Using the article below on the OMEP European Conference, explain in one to three sentences why Fees and Anderson engaged with students, faculty and administration at Canterbury Christ Church University.

=== Text block ===
=== Section Start ===
Early childhood education faculty and graduate student travel to Canterbury to present at the World Organization for Early Childhood Education

By Anne Rubash

Anderson and Fees at OMEP European Conference

Bronwyn Fees, associate dean and professor in the College of Human Ecology, and Haley Anderson, recent master's degree recipient, presented "Viability of Online Professional Development (PD) for Early Educators: Initial study" in a parallel session on May 6 at the OMEP European Conference in Canterbury, England.

Fees has served as treasurer and membership chair of OMEP-USA, an international, nongovernmental and nonprofit organization with Consultative Status at the United Nations and UNESCO. At the College of Human Ecology, Fees is the associate dean for academic affairs and a professor in the School of Family Studies and Human Services. Her areas of specialization include early childhood education and child development. Offering students the opportunity to be exposed to educational conferences and presentation opportunities, regional, national and international, is a priority for Fees.

Anderson completed her undergraduate degree at Kansas State in early childhood education and is a program assistant for Kansas Child Care Training Opportunities Inc. She earned her master's degree in early childhood education in May 2016. Anderson is interested in global perspectives on early education and building this awareness in pre-service teacher education and professional development. 

The OMEP European Conference highlighted the place of the child in 21st century society and a professional development for practicing early childhood educators. Research findings by Fees and Anderson strongly suggested that ease of access to ever-changing and developing models of education is essential for early educators. In a survey of more than 8,000 early educators, professionals self-reported high satisfaction with professional development offered online as well as revealed they made specific changes in their practice as a consequence of training.

Through an international incentive grant from the Office of International Programs, Fees and Anderson engaged with students, faculty and administration at Canterbury Christ Church University to explore the potential of a student exchange in the early childhood program. There is distinct interest by both universities to bring international perspectives to their respective programs and to analyze organizations and policies related to early childhood education. Administration of and curriculum at K-State's Hoeflin Stone House Early Childhood Education Center is of particular interest.
=== Section End ===
=== Material supplied ===
=== Section Start ===
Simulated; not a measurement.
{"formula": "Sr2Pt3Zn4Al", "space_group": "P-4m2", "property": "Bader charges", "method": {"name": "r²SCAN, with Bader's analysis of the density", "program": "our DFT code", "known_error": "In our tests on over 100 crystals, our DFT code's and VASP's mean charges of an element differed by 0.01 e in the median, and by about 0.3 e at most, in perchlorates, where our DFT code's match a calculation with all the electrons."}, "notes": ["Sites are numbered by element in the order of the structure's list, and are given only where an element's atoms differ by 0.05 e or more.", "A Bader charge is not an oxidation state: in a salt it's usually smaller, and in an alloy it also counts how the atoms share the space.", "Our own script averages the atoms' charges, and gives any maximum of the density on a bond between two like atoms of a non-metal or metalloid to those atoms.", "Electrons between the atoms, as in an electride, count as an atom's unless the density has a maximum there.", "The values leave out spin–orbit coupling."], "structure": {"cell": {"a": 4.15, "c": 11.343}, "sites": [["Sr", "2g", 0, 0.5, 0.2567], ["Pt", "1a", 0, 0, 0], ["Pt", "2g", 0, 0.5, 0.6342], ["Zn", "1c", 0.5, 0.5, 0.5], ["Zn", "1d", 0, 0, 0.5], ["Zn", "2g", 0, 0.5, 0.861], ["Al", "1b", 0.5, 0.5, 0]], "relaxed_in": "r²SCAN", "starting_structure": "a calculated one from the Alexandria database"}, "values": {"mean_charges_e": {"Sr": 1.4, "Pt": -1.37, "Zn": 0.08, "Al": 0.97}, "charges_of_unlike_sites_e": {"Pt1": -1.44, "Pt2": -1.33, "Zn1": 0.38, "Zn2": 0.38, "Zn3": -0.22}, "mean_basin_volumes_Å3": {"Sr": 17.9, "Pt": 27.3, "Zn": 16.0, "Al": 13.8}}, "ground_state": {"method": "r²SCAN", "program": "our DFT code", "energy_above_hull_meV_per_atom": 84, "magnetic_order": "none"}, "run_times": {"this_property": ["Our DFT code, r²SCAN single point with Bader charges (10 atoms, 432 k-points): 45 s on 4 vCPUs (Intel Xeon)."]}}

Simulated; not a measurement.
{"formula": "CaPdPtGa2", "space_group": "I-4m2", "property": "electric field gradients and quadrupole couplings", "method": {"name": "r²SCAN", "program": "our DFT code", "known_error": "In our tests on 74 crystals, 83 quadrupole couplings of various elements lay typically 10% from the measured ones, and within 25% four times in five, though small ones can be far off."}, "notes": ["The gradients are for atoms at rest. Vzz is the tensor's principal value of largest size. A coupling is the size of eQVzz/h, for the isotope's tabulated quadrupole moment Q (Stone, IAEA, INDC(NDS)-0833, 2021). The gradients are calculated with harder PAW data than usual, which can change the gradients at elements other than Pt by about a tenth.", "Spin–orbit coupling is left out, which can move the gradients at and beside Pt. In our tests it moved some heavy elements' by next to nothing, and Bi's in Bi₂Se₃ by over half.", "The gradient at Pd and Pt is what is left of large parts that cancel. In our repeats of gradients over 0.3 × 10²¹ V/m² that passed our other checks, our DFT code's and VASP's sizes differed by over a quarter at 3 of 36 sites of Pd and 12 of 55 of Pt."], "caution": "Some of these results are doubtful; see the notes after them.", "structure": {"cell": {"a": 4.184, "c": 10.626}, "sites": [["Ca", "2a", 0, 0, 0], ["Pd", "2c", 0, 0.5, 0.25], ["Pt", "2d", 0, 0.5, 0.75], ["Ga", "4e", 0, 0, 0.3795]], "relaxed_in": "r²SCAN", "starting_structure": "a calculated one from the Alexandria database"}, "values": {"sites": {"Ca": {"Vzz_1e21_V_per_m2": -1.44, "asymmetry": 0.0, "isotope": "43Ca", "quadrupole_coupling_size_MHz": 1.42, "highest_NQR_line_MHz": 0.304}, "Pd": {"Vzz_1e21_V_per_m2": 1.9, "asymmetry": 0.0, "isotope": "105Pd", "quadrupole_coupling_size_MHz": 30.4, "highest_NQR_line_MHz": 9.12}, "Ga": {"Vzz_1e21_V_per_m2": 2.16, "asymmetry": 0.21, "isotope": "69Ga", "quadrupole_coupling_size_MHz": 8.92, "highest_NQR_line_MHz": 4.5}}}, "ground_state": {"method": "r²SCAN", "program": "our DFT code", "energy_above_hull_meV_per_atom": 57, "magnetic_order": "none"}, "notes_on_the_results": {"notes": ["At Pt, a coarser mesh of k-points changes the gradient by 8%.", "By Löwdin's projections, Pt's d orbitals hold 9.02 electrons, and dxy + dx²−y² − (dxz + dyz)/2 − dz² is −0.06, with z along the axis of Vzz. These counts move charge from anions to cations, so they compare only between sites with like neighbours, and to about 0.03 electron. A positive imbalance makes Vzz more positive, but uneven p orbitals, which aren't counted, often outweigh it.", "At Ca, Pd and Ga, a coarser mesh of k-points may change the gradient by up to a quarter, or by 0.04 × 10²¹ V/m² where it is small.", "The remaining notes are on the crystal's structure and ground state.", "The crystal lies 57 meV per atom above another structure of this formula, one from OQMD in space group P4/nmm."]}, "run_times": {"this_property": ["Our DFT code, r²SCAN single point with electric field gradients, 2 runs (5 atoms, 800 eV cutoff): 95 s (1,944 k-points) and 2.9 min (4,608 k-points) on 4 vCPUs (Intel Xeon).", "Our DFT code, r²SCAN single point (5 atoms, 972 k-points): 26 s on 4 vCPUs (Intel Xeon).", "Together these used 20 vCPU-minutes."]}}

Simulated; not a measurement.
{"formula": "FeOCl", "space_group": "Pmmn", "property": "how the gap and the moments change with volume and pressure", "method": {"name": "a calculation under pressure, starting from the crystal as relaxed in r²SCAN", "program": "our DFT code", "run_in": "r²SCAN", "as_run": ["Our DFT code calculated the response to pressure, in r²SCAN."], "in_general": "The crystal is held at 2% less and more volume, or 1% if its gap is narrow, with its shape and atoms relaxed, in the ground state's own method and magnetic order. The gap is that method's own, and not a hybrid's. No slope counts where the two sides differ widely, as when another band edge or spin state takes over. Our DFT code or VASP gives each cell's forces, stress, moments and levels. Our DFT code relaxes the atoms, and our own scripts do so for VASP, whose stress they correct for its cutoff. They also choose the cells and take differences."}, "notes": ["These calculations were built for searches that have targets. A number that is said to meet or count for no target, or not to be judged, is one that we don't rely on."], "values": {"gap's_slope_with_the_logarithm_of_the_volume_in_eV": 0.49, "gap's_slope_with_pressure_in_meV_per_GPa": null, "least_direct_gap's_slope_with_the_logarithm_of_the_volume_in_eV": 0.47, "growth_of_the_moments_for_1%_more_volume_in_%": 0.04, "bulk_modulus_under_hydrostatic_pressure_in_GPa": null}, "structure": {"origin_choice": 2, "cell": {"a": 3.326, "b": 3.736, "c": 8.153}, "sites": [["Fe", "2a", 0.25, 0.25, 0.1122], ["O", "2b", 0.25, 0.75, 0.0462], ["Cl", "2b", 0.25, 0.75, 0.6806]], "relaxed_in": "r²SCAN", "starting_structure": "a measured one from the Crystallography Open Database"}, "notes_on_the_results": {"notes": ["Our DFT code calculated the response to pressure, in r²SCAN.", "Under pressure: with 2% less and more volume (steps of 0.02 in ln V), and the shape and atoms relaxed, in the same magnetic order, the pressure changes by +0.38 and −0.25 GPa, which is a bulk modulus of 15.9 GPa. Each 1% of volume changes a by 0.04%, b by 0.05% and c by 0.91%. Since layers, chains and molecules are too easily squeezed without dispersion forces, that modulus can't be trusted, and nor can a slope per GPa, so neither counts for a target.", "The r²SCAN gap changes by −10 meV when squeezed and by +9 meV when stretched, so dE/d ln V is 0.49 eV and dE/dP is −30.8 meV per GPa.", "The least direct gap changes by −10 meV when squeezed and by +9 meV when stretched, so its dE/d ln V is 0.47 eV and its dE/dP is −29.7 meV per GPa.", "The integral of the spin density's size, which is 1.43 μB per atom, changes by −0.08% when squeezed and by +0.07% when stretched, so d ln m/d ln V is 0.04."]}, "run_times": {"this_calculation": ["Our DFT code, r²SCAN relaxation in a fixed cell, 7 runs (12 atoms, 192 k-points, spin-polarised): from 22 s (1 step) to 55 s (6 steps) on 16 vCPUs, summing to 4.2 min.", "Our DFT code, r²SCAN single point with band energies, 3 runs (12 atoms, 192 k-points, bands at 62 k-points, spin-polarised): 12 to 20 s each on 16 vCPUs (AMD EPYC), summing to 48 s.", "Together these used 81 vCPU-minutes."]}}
=== Section End ===
=== Section Start ===
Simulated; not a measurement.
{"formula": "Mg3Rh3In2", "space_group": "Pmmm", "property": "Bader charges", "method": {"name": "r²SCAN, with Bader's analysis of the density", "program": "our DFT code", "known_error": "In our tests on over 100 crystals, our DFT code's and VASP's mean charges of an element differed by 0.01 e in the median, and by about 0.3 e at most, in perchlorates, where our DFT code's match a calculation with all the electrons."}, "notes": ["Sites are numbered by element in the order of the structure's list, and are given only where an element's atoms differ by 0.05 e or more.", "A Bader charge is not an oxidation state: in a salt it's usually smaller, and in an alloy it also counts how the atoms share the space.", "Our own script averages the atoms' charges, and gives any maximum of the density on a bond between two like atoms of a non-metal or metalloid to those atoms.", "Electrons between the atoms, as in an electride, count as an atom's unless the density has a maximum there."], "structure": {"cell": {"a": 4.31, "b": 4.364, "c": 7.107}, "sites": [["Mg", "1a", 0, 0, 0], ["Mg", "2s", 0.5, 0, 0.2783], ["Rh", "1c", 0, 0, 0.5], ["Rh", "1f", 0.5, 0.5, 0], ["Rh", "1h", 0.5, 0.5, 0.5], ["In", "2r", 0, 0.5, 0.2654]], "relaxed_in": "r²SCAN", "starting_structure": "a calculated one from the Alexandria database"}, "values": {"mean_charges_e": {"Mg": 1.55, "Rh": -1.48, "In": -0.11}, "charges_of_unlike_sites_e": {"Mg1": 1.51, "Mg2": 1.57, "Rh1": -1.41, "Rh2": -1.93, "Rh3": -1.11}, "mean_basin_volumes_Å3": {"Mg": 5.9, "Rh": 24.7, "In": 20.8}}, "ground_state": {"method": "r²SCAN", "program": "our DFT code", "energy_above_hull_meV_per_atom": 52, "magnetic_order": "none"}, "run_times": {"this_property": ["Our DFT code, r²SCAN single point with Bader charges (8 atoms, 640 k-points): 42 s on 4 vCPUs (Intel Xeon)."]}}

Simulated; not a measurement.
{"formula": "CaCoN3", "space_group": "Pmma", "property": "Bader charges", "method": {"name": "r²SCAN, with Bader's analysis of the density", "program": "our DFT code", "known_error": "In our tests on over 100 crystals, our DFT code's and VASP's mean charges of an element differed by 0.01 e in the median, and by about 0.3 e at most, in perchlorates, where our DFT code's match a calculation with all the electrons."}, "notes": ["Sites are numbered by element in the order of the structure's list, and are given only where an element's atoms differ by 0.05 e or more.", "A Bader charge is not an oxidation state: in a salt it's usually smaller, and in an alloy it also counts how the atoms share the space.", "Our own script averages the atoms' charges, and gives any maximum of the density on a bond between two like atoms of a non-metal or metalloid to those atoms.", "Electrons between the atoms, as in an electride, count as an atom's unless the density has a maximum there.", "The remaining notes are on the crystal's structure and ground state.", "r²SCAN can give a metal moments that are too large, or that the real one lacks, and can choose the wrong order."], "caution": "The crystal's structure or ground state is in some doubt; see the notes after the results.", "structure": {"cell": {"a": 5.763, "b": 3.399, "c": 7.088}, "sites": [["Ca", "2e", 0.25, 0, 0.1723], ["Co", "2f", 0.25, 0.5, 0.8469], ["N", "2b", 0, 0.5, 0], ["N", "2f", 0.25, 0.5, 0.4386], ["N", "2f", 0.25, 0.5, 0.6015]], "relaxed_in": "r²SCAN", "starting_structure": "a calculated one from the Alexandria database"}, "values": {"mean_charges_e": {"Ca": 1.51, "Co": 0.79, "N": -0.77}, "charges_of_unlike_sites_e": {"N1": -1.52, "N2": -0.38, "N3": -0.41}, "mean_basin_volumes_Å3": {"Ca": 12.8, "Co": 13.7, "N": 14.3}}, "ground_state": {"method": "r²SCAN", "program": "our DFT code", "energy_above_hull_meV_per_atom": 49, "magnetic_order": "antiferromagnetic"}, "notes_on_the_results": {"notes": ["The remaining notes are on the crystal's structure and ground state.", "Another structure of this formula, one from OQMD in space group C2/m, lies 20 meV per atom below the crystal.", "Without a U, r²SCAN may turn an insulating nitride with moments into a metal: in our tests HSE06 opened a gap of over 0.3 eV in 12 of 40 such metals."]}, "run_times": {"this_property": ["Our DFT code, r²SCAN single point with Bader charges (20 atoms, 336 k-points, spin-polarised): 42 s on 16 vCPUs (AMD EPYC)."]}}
=== Section End ===
=== Response to this exercise ===
Fees and Anderson engaged with them to explore the potential of a student exchange in the early childhood program.